Goal of the exercise:
Between the line containing "Simulation summary" and the line containing "(r2SCAN) | 2.22 |" lies a run of lines; give that run again exactly, with both of those lines, and nothing else from the entries below.

━━ Data provided

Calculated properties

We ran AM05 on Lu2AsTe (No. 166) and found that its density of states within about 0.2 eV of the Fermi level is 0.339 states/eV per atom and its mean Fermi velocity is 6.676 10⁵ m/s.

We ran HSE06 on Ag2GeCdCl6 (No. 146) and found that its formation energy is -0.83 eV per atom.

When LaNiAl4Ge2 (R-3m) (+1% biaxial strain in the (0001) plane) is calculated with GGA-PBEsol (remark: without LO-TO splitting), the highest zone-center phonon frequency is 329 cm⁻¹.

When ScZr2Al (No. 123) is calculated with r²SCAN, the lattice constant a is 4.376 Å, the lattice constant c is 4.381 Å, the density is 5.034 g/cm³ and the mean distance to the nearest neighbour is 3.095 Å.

━━━━
━━ Data provided

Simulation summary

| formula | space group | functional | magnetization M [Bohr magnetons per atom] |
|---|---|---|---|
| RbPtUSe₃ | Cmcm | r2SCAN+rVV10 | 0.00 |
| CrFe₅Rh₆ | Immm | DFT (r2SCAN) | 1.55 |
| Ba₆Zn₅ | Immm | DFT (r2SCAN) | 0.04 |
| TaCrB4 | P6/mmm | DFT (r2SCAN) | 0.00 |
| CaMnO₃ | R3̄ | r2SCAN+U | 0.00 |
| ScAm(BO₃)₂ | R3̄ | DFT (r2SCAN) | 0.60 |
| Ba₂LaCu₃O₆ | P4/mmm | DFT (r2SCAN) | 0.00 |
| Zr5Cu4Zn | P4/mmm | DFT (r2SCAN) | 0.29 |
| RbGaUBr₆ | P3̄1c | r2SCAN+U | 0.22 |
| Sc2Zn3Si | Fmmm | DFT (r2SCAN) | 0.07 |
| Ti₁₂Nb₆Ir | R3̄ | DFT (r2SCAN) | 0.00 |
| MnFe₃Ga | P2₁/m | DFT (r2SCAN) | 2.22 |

━━━━
━━ Data provided

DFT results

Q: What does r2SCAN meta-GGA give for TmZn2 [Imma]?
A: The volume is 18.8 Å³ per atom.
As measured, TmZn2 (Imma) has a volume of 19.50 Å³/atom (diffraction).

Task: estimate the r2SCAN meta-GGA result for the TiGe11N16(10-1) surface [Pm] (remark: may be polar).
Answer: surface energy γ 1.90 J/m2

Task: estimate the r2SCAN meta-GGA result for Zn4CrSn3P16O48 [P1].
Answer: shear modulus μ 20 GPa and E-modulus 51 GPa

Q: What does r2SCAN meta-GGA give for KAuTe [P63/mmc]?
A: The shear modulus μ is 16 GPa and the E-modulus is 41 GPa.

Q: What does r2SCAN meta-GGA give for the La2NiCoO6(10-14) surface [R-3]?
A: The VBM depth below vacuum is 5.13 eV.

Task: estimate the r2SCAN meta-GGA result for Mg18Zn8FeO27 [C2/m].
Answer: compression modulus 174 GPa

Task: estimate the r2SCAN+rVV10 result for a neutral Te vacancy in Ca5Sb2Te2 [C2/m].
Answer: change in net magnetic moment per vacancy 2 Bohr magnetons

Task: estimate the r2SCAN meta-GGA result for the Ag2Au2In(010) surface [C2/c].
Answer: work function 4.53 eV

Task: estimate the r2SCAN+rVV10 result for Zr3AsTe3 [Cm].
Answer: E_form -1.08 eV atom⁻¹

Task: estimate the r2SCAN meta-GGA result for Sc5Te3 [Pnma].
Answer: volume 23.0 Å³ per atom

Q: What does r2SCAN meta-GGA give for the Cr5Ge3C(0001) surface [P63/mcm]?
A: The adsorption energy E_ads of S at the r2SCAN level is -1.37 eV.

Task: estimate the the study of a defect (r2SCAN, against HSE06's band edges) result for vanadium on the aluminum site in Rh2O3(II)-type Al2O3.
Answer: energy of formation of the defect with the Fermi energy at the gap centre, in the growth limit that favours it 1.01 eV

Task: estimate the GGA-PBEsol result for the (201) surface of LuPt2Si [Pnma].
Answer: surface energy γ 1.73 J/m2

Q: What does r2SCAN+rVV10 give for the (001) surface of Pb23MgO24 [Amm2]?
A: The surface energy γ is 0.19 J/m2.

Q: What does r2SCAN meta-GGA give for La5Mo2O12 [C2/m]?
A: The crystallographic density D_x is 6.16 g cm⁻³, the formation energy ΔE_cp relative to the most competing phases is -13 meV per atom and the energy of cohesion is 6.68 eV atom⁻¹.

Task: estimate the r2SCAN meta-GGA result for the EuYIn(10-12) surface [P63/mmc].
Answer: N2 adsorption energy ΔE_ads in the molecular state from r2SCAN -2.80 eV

━━━━

Written solution:
Simulation summary

| formula | space group | functional | magnetization M [Bohr magnetons per atom] |
|---|---|---|---|
| RbPtUSe₃ | Cmcm | r2SCAN+rVV10 | 0.00 |
| CrFe₅Rh₆ | Immm | DFT (r2SCAN) | 1.55 |
| Ba₆Zn₅ | Immm | DFT (r2SCAN) | 0.04 |
| TaCrB4 | P6/mmm | DFT (r2SCAN) | 0.00 |
| CaMnO₃ | R3̄ | r2SCAN+U | 0.00 |
| ScAm(BO₃)₂ | R3̄ | DFT (r2SCAN) | 0.60 |
| Ba₂LaCu₃O₆ | P4/mmm | DFT (r2SCAN) | 0.00 |
| Zr5Cu4Zn | P4/mmm | DFT (r2SCAN) | 0.29 |
| RbGaUBr₆ | P3̄1c | r2SCAN+U | 0.22 |
| Sc2Zn3Si | Fmmm | DFT (r2SCAN) | 0.07 |
| Ti₁₂Nb₆Ir | R3̄ | DFT (r2SCAN) | 0.00 |
| MnFe₃Ga | P2₁/m | DFT (r2SCAN) | 2.22 |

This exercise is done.